### Exercise description:
According to the phishing detection tool page, how many URL features was the Random Forest model trained on?

Text section section start

🛡️ Phishing Detection Tool

A comprehensive, CLI-based URL phishing analyzer built for cybersecurity education.

📌 Overview

The Phishing Detection Tool is a Python-based command-line application designed to analyze URLs for phishing indicators using multiple detection techniques — including URL structure analysis, SSL validation, WHOIS domain intelligence, blacklist matching, and a machine learning classifier.

⚠️ Disclaimer: This tool is built strictly for educational and ethical use only. It is a cybersecurity portfolio project intended to demonstrate phishing detection concepts. Do NOT use it for any unauthorized or illegal activities.

🚀 Features

Core Detection

Feature	Description
🔍 URL Structure Analysis	Detects typosquatting, homograph attacks, keyword stuffing, suspicious TLDs, IP addresses, @-symbol abuse, and more
🔒 SSL / HTTPS Validation	Checks for HTTPS, validates certificate, detects self-signed or expired certs
🌐 WHOIS Domain Intelligence	Retrieves domain age, registrar, registrant info — newly registered domains raise red flags
📋 Blacklist / Whitelist	Custom lists for known phishing domains and trusted sites, persisted as JSON
🤖 ML Classifier	Random Forest model trained on 15 URL features to predict phishing probability
📊 Risk Scoring	Aggregated 0–100 risk score with Low / Medium / High classification
💾 Report Saving	Save full analysis reports to timestamped `.txt` files

Advanced Features

Batch URL analysis — analyze multiple URLs in one session
Probability bar — visual indicator of phishing likelihood
Feature breakdown — see which ML features contributed most
Color-coded terminal UI — intuitive, severity-highlighted output
Persistent custom lists — blacklist/whitelist saved between sessions

📁 Project Structure

phishing-detection-tool/
│
├── main.py                    # CLI entry point, menu system
│
├── core/                      # Core analysis modules
│   ├── __init__.py
│   ├── analyzer.py            # URL structure analysis (12+ checks)

Text section section end
Record extracts section start

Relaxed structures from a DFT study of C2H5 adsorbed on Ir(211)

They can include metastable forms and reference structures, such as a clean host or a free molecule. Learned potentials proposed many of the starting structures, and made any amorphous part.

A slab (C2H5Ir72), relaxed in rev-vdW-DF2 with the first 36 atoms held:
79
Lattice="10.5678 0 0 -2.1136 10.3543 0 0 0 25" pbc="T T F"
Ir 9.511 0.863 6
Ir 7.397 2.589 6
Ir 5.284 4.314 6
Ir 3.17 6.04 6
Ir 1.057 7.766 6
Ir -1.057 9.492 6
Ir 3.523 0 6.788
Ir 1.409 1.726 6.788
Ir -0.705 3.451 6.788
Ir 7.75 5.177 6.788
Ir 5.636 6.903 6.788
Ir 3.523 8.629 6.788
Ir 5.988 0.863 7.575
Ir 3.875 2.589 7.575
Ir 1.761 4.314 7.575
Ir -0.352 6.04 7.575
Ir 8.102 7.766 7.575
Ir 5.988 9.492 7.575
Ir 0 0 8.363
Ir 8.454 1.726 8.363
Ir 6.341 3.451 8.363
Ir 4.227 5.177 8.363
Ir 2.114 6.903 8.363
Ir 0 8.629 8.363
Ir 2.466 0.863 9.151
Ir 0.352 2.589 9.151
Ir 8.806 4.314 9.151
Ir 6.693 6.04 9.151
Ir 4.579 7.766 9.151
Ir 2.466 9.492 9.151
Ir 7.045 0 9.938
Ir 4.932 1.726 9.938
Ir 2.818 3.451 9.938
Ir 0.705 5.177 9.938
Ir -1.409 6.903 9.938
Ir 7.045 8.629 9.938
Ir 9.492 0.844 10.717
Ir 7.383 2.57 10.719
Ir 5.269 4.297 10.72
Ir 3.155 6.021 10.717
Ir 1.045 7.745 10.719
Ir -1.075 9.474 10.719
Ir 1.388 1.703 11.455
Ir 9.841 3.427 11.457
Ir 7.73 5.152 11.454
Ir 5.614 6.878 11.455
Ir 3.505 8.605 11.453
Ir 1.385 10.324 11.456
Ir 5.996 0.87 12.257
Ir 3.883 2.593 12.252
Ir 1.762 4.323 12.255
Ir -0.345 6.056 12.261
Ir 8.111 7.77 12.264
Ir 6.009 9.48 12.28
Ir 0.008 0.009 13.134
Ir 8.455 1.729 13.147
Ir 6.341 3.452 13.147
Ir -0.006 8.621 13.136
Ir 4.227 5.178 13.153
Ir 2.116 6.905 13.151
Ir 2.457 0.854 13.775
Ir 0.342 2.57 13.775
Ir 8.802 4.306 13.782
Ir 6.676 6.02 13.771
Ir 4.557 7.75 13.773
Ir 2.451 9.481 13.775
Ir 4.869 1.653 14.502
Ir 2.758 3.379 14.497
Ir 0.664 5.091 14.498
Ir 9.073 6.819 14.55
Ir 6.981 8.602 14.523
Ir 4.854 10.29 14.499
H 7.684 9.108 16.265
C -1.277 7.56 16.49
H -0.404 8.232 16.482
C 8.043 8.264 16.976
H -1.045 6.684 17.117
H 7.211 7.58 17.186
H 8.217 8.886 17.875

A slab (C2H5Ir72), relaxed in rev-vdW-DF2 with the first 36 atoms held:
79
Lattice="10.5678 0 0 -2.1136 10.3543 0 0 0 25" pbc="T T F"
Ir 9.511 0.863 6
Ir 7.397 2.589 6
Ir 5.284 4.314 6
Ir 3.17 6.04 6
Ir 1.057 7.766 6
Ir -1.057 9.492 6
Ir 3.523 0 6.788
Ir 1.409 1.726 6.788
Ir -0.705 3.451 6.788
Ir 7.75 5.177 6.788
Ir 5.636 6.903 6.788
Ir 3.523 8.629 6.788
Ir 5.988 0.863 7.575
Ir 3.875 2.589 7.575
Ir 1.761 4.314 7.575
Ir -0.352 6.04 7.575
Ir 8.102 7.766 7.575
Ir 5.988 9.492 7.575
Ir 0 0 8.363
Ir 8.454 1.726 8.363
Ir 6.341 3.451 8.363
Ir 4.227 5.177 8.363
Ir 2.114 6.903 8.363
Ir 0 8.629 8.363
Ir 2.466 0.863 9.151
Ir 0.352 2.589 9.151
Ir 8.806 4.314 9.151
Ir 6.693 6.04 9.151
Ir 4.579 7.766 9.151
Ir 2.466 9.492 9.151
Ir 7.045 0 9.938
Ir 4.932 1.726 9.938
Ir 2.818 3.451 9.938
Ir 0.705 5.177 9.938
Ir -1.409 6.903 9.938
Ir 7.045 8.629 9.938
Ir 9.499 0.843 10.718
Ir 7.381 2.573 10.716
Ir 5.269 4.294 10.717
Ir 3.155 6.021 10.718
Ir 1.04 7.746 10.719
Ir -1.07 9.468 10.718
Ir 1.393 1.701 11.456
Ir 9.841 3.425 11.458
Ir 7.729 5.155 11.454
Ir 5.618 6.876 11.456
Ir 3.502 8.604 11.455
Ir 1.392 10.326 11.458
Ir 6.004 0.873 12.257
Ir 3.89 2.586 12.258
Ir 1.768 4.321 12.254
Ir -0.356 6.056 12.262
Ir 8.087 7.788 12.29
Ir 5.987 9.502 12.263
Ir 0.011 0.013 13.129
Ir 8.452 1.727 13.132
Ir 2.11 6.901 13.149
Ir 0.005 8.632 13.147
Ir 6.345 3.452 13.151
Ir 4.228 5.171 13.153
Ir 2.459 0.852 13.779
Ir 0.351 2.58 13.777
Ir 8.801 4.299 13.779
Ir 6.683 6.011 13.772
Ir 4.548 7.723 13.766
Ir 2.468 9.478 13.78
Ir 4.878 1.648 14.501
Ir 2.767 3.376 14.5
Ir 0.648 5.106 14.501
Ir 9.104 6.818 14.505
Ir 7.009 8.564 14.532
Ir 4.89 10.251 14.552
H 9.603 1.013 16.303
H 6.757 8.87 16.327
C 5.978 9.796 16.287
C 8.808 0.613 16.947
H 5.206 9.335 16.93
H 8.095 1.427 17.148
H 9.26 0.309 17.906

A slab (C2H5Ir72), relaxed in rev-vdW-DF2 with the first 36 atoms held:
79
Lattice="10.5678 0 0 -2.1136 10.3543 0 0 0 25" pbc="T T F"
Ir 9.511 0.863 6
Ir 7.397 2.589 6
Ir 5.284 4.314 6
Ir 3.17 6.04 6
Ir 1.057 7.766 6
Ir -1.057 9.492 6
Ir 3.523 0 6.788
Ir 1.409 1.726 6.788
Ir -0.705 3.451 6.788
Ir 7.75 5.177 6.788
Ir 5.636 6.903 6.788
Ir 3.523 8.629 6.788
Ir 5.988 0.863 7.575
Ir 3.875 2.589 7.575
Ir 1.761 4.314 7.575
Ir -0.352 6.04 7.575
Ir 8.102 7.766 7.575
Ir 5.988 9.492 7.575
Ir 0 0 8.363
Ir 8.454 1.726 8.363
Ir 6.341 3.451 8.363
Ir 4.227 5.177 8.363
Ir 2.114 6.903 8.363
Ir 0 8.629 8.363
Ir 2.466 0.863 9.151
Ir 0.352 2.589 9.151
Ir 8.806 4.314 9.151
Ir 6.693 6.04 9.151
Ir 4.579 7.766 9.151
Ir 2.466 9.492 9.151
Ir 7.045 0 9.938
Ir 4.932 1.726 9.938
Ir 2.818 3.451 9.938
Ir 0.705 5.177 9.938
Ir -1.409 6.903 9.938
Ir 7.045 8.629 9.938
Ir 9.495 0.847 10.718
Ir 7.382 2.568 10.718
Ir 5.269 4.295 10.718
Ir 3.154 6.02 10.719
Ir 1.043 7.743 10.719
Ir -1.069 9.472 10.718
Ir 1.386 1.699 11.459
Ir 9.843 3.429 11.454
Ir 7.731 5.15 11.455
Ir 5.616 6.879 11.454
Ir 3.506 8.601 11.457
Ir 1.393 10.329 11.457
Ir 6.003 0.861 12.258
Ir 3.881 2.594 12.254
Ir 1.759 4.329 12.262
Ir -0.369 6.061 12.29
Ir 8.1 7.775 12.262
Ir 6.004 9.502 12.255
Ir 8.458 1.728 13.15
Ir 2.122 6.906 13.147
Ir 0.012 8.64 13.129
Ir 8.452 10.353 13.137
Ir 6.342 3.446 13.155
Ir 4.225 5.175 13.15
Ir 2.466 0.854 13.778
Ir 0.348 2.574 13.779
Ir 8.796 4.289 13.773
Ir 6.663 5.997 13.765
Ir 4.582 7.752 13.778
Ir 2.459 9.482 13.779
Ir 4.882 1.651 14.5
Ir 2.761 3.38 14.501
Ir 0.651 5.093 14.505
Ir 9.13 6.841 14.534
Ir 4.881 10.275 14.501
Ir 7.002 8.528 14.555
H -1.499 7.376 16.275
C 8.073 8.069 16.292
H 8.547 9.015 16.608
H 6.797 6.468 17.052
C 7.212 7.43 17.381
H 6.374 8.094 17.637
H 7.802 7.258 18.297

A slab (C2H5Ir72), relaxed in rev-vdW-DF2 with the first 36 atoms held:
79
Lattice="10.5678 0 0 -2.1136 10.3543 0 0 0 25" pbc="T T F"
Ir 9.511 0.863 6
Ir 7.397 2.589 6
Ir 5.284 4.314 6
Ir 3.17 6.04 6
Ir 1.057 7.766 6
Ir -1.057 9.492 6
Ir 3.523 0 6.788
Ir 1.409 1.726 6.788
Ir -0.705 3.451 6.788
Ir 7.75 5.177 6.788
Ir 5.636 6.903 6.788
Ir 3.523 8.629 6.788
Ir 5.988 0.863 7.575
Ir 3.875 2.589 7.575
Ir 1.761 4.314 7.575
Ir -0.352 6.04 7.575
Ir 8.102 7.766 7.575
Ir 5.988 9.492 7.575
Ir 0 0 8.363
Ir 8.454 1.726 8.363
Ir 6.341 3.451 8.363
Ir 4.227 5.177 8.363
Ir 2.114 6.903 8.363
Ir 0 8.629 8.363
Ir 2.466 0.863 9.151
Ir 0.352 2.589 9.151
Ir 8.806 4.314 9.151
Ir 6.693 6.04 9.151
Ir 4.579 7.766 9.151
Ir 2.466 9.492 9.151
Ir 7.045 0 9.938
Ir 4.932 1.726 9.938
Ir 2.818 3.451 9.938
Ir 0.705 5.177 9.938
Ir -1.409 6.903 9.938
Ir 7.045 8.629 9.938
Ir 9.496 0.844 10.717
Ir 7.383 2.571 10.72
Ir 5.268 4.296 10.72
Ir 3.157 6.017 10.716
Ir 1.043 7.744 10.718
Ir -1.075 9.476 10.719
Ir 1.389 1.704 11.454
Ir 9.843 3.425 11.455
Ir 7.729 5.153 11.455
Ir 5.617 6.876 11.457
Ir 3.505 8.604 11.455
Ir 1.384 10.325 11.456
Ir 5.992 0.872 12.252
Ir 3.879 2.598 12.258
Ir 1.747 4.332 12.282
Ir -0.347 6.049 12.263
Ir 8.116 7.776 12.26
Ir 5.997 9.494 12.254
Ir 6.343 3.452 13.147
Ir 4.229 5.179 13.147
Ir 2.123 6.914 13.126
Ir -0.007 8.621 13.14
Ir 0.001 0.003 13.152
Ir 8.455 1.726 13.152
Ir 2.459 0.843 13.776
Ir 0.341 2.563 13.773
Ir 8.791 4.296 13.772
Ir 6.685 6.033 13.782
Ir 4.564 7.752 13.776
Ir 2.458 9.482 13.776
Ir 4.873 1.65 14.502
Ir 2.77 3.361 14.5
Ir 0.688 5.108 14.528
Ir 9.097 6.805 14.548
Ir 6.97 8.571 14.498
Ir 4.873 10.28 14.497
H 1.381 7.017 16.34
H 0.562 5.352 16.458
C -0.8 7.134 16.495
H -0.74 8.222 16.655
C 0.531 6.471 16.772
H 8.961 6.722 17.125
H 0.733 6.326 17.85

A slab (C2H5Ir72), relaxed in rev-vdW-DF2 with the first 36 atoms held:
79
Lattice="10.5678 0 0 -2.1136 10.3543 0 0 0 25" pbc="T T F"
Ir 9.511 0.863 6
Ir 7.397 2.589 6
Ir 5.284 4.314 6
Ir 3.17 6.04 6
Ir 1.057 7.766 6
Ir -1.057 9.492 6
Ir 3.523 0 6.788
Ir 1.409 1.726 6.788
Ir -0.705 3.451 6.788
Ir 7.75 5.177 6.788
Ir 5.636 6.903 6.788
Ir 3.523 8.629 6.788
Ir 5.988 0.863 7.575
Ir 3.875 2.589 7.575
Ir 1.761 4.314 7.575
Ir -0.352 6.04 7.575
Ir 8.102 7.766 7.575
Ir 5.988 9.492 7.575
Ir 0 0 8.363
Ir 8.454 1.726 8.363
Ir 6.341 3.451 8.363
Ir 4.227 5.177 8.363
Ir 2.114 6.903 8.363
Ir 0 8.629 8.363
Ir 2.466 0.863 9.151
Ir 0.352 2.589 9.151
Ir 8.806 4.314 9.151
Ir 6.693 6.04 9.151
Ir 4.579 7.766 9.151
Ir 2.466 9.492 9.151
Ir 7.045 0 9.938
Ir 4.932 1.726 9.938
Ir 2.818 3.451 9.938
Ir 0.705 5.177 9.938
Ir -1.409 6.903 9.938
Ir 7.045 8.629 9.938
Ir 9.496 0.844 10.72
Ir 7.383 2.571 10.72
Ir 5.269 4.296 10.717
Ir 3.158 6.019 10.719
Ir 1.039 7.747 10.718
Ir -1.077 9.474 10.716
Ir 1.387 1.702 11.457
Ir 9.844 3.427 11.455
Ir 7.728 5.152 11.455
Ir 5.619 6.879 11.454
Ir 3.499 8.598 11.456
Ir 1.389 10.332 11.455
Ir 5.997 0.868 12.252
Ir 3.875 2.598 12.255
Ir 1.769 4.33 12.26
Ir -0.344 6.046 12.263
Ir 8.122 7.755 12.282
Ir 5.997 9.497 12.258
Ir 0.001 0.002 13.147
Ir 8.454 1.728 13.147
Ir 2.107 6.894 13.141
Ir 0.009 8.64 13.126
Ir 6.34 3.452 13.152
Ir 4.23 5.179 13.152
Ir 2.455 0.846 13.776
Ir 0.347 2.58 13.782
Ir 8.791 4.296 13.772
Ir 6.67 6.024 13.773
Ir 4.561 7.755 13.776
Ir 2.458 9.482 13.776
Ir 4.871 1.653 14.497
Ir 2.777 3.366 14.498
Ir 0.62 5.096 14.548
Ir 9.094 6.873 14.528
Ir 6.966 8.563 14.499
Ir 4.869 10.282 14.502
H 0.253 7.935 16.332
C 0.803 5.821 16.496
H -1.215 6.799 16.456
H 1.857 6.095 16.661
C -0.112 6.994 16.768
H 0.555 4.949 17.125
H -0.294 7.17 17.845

Record extracts section end

### Exercise solution:
15